Wednesday, January 25, 2017

Noh Hamlet

(I thought I had posted this earlier but I guess I didn't I apologize!)
I found a production of Hamlet directed by Yoshihiro Kurita influenced by traditional noh theatre.  I am not very familiar with noh theatre, but from my brief reading of the Encyclopedia Brittanica article dedicated to it I can see some of where the director took influences (the very open stage and costuming are a few examples).  There is intricately choreographed pantomime during some of the scenes, as is typical of noh theatre. There is also tense piano music during a large portion of the play, adding to the intensity of the moment.  This, coupled with the incredible actors’ ability to make the emotions of their lines evident even to non-Japanese speakers, makes for a very interesting take on Hamlet.
One of the things I find most striking is that Hamlet remains seated, unmoving, at downstage center and the characters move around and interact with him.  The small description below the video describes this choice as making it seem like the play is a dream or memory of Hamlet's, which I think adds to the interpretation of Hamlet as being in a lot of emotional turmoil.

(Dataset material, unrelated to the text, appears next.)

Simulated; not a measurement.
{"formula": "C20H22Br2I2N8O4S2", "space_group": "P-1", "property": "effective masses", "method": {"name": "r²SCAN+rVV10 without spin–orbit coupling or phonons, as the bare bands' conductivity masses, averaged over each edge's carriers at 300 K", "program": "The DFT code and BoltzTraP2 26.3.1"}, "notes": ["A carrier's mass is the harmonic mean over directions.", "The distance to the next band is the least at one k-point, among the states within 0.1 eV of the edge.", "A density-of-states mass gives the effective density of states at 300 K, and can lie under the conductivity mass where a band isn't parabolic.", "Spin–orbit coupling on its heavy atoms can change the masses markedly.", "Values are capped at 50 mₑ. A heavier mass is only rough, and the interpolation's noise can make it far too light.", "Coordinates of k are in the reciprocal axes of the conventional cell.", "The remaining notes are on the crystal's structure and ground state.", "In a crystal of molecules, the gap in r²SCAN+rVV10 was typically 35 to 45% narrower than by G₀W₀ in our tests.", "With spin–orbit coupling a gap in r²SCAN+rVV10 is usually too narrow, so it needn't be nearer the real one than the gap without."], "structure": {"cell": {"a": 5.666, "b": 11.58, "c": 12.349, "alpha": 117.3, "beta": 92.01, "gamma": 104.48}, "sites": [["C", "2i", 0.0088, 0.2851, 0.019], ["C", "2i", 0.0133, 0.7466, 0.105], ["C", "2i", 0.173, 0.6965, 0.1443], ["C", "2i", 0.2299, 0.263, 0.3392], ["C", "2i", 0.2649, 0.5913, 0.9415], ["C", "2i", 0.2705, 0.593, 0.6163], ["C", "2i", 0.3023, 0.3575, 0.2979], ["C", "2i", 0.3433, 0.684, 0.5716], ["C", "2i", 0.4079, 0.2446, 0.4043], ["C", "2i", 0.448, 0.5724, 0.6804], ["H", "2i", 0.0881, 0.1917, 0.8322], ["H", "2i", 0.0369, 0.2054, 0.3219], ["H", "2i", 0.1295, 0.2458, 0.0543], ["H", "2i", 0.0783, 0.5359, 0.6006], ["H", "2i", 0.1471, 0.0978, 0.4265], ["H", "2i", 0.1646, 0.3789, 0.2525], ["H", "2i", 0.2071, 0.711, 0.237], ["H", "2i", 0.21, 0.6983, 0.5173], ["H", "2i", 0.3789, 0.2024, 0.548], ["H", "2i", 0.411, 0.5785, 0.0901], ["H", "2i", 0.4355, 0.0795, 0.4214], ["O", "2i", 0.1, 0.3692, 0.6664], ["O", "2i", 0.4679, 0.632, 0.309], ["N", "2i", 0.11, 0.6388, 0.9002], ["N", "2i", 0.2949, 0.6208, 0.063], ["N", "2i", 0.335, 0.1496, 0.4522], ["N", "2i", 0.3997, 0.5145, 0.8732], ["S", "2i", 0.3548, 0.4452, 0.7251], ["I", "2i", 0.4128, 0.0036, 0.8955], ["Br", "2i", 0.2705, 0.0226, 0.6487]], "relaxed_in": "r²SCAN+rVV10", "starting_structure": "a measured one from the Crystallography Open Database"}, "values": {"electron_mass_mₑ": 3.1, "electron_masses_by_direction_mₑ": {"at 4° from [101]": 1.1, "at 19° from a": 48, "normal to the ac plane": "over 50"}, "electron_density_of_states_mass_mₑ": 7.7, "effective_density_of_conduction_states_at_300_K_per_cm3": 5.3e+20, "conduction_bottom_at": "zone-boundary point k = (0, 0.5, −0.5)", "distance_to_the_next_conduction_band_eV": 0.09, "hole_mass_mₑ": 16, "hole_masses_by_direction_mₑ": {"at 2° from [101]": 6.2, "at 30° from [110]": "over 50", "at 13° from [1−1−1]": "over 50"}, "hole_density_of_states_mass_mₑ": 10, "effective_density_of_valence_states_at_300_K_per_cm3": 8.2e+20, "valence_top_at": "zone-boundary point k = (0.5, 0, 0)", "distance_to_the_next_valence_band_eV": 0.06}, "ground_state": {"method": "r²SCAN+rVV10", "program": "dft", "energy_above_hull_meV_per_atom": 239, "magnetic_order": "none"}, "notes_on_the_results": {"notes": ["Electrons, whose edge lies at the zone-boundary point k = (0, 0.5, −0.5): 1.06 mₑ at 4° from [101], 48.3 at 19° from a and 940 normal to the ac plane, with a harmonic mean of 3.11. Their density-of-states mass, with all bands and valleys, is 7.65 mₑ. At the edge's own wavevector, the next band lies 0.47 eV higher. Among the states within 0.1 eV of the edge, that vertical distance falls to about 0.09 eV.", "Holes, whose edge lies at the zone-boundary point k = (0.5, 0, 0): 6.15 mₑ at 2° from [101], 63 at 30° from [110] and 110 at 13° from [1−1−1], with a harmonic mean of 16.0. Their density-of-states mass, with all bands and valleys, is 10.2 mₑ. At the edge's own wavevector, the next band lies 0.11 eV lower. Among the states within 0.1 eV of the edge, that vertical distance falls to about 0.06 eV."], "on_the_method": {"known_error": "We have no test on crystals of molecules or on bands as narrow as its electrons' and holes', whose masses depend strongly on the functional, and whose real carriers often hop as small polarons."}}, "run_times": {"this_property": ["r²SCAN+rVV10 single point with band energies, 6 runs (60 atoms, 16 k-points): from 8 s (bands at 1 k-point) to 70 s (bands at 292 k-points) on 16 vCPUs, summing to 4.7 min.", "BoltzTraP2, band interpolation and Boltzmann transport (60 atoms, 5 bands, 575 irreducible k-points): 7 s on 4 vCPUs (Intel Xeon).", "Together these used 76 vCPU-minutes."]}}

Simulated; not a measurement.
{"material": "amorphous Ti₀.₈Pr₀.₂O₁.₉ on GaN", "family": "amorphous insulators on GaN and silicon carbide", "design": {"channel": "GaN", "host": "Ti", "guest": "Pr", "share": 0.2, "nitrogen": 0}, "what": "one periodic stack of amorphous Ti₀.₈Pr₀.₂O₁.₉ and GaN(0001), with two interfaces", "formula": "Ga120Pr8Ti32H18N120O85", "method": "Quenched from the melt with the learned potential PET-MAD, and partly relaxed in r²SCAN (our DFT code) with the channel's inner planes held. The barriers use this stack's line-up, HSE06 edges for the channel, and dielectric-dependent PBE0 edges for the vibrating glass. The channel is two mirrored halves, whose backs are capped with hydrogen and face each other across a gap.", "check_against_measurements": {"summary": "Barriers for holes were compared with 18 photoemission values from three groups, mostly of simple oxides on GaN. A change of insulator within one group's values was 0.63 eV off, against 1.03 eV for predicting no change, but among the metal oxides alone it was hardly better than predicting no change. Barriers for electrons failed the same check (1.6 eV off, no better than no change), and oxynitrides, the interface's own dipole and the other properties are unchecked.", "properties": {"barrier for holes": {"bar": "missed, with an error in a change of 0.63 eV, where 0.5 was allowed and predicting no change gives 1.03", "least_change_taken_as_resolved": "0.65 eV"}}, "failed": {"barrier for electrons": "an error in a change of 1.63 eV, against a bar of 0.50 and 1.60 for predicting no change"}}, "known_limit": "Against 12 measured cases on GaN and SiC, ten of this method's conduction edges were within about 0.8 eV, as often high as low. MgO's was about 3 eV too low, and that of an oxide of Al and Ti 1.5 eV too high. So a change in the barrier for electrons between insulators was no better than predicting none. Where our DFT code holds a lanthanide's 4f shell in the core, it uses pslibrary's PAW files with an added f projector. That projector was set by agreement with VASP, so a repeat in VASP isn't wholly independent.", "caveats": ["The learned potential treated Pr as La. DFT has Pr with its 4f shell in the core, so the edges leave out any 4f levels.", "By our own rule, a cell is partly crystallised if its cations' strongest Bragg peak is over half a perfect crystal's. Glassy ones have 0.15 to 0.4 of it, and some lie between.", "The hybrid's gaps of these glasses can miss those of real films by about 2 eV either way. Silica's is 9.9 eV against a measured 8.9 (Afanas'ev and Stesmans, 2000), and MgO's barriers on GaN are 2.3 eV for holes and 0.1 for electrons, against a measured 1.2 and 2.8 (Supardan and colleagues, 2019)."], "against_photoemission": "This very pair wasn't compared. In the check's TiO₂ on GaN, the insulator's conduction edge over the channel's valence edge is 0.53 eV above one group's measured value, and the barrier for holes is 0.34 eV above one group's measured value. This design may miss by another amount.", "quench_ps": 13.8, "partly_crystallised": false, "strongest_bragg_peak_of_the_cations": 0.317, "barriers_ev": {"electrons": 0.678, "holes": 0.858}, "r2scan_gap_at_one_k_point_ev": 2.422, "largest_force_left_ev_angstrom": 0.286, "structure_from_learned_potential": {"lattice_angstrom": [[9.567, 5.524, 0.0], [-9.567, 5.524, 0.0], [0.0, 0.0, 46.898]], "sites_fractional": [["Ga", 0.9948, 0.4987, 0.598], ["Ga", 0.1622, 0.8353, 0.6017], ["Ga", 0.9981, 0.0036, 0.5996], ["Ga", 0.1622, 0.3329, 0.5968], ["Ga", 0.3291, 0.6629, 0.599], ["Ga", 0.3284, 0.1684, 0.5969], ["Ga", 0.4993, 0.5004, 0.5962], ["Ga", 0.6654, 0.8343, 0.5971], ["Ga", 0.5004, 0.003, 0.5962], ["Ga", 0.6647, 0.333, 0.5979], ["Ga", 0.8294, 0.6669, 0.5972], ["Ga", 0.8312, 0.1684, 0.5976], ["N", 0.1636, 0.6685, 0.5864], ["N", 0.3289, 0.9994, 0.5855], ["N", 0.1608, 0.1667, 0.5834], ["N", 0.3303, 0.4985, 0.5841], ["N", 0.4955, 0.831, 0.5848], ["N", 0.4989, 0.333, 0.5844], ["N", 0.6647, 0.6676, 0.5835], ["N", 0.8318, 0.002, 0.5844], ["N", 0.6669, 0.1695, 0.5833], ["N", 0.8303, 0.5009, 0.584], ["N", 0.9975, 0.8357, 0.5859], ["N", 0.9972, 0.3346, 0.5838], ["Ga", 0.1663, 0.6674, 0.5439], ["Ga", 0.3319, 0.9993, 0.5433], ["Ga", 0.1653, 0.1664, 0.5425], ["Ga", 0.3327, 0.4999, 0.5427], ["Ga", 0.4994, 0.8325, 0.543], ["Ga", 0.5002, 0.3331, 0.5427], ["Ga", 0.6668, 0.667, 0.5423], ["Ga", 0.8339, 0.0006, 0.543], ["Ga", 0.6674, 0.1675, 0.5423], ["Ga", 0.833, 0.4999, 0.5427], ["Ga", 0.0003, 0.8342, 0.5437], ["Ga", 0.9995, 0.3334, 0.5426], ["N", 0.0, 0.5, 0.5292], ["N", 0.1667, 0.8333, 0.5292], ["N", 0.0, 0.0, 0.5292], ["N", 0.1667, 0.3333, 0.5292], ["N", 0.3333, 0.6667, 0.5292], ["N", 0.3333, 0.1667, 0.5292], ["N", 0.5, 0.5, 0.5292], ["N", 0.6667, 0.8333, 0.5292], ["N", 0.5, 0.0, 0.5292], ["N", 0.6667, 0.3333, 0.5292], ["N", 0.8333, 0.6667, 0.5292], ["N", 0.8333, 0.1667, 0.5292], ["Ga", 0.0, 0.5, 0.4875], ["Ga", 0.1667, 0.8333, 0.4875], ["Ga", 0.0, 0.0, 0.4875], ["Ga", 0.1667, 0.3333, 0.4875], ["Ga", 0.3333, 0.6667, 0.4875], ["Ga", 0.3333, 0.1667, 0.4875], ["Ga", 0.5, 0.5, 0.4875], ["Ga", 0.6667, 0.8333, 0.4875], ["Ga", 0.5, 0.0, 0.4875], ["Ga", 0.6667, 0.3333, 0.4875], ["Ga", 0.8333, 0.6667, 0.4875], ["Ga", 0.8333, 0.1667, 0.4875], ["N", 0.1667, 0.6667, 0.4739], ["N", 0.3333, 1.0, 0.4739], ["N", 0.1667, 0.1667, 0.4739], ["N", 0.3333, 0.5, 0.4739], ["N", 0.5, 0.8333, 0.4739], ["N", 0.5, 0.3333, 0.4739], ["N", 0.6667, 0.6667, 0.4739], ["N", 0.8333, 1.0, 0.4739], ["N", 0.6667, 0.1667, 0.4739], ["N", 0.8333, 0.5, 0.4739], ["N", 0.0, 0.8333, 0.4739], ["N", 1.0, 0.3333, 0.4739], ["Ga", 0.1667, 0.6667, 0.4321], ["Ga", 0.3333, 1.0, 0.4321], ["Ga", 0.1667, 0.1667, 0.4321], ["Ga", 0.3333, 0.5, 0.4321], ["Ga", 0.5, 0.8333, 0.4321], ["Ga", 0.5, 0.3333, 0.4321], ["Ga", 0.6667, 0.6667, 0.4321], ["Ga", 0.8333, 1.0, 0.4321], ["Ga", 0.6667, 0.1667, 0.4321], ["Ga", 0.8333, 0.5, 0.4321], ["Ga", 0.0, 0.8333, 0.4321], ["Ga", 1.0, 0.3333, 0.4321], ["N", 0.0, 0.5, 0.4185], ["N", 0.1667, 0.8333, 0.4185], ["N", 0.0, 0.0, 0.4185], ["N", 0.1667, 0.3333, 0.4185], ["N", 0.3333, 0.6667, 0.4185], ["N", 0.3333, 0.1667, 0.4185], ["N", 0.5, 0.5, 0.4185], ["N", 0.6667, 0.8333, 0.4185], ["N", 0.5, 0.0, 0.4185], ["N", 0.6667, 0.3333, 0.4185], ["N", 0.8333, 0.6667, 0.4185], ["N",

When we were reading Hamlet in AP Lit, we would interpret each character various different ways, and each interpretation completely changed how we would see the play.  One of the ways that we would interpret Hamlet is that he is sinister, just pretending to have gone crazy and manipulating every other character in order to get revenge on his father by killing Claudius.  This production seems to take it to more of an extreme than I did in class, presenting Hamlet, especially in the exchange he has with Ophelia directly after the “To be or not to be” soliloquy, as one who has become cold in his search for revenge.  Hamlet’s tone is cruel towards Ophelia, and he breaks her heart (in my interpretation) to make her want to distance herself from him.  His constant presence in every scene makes it seem like he is the one influencing everyone’s actions, which works perfectly with the director’s vision.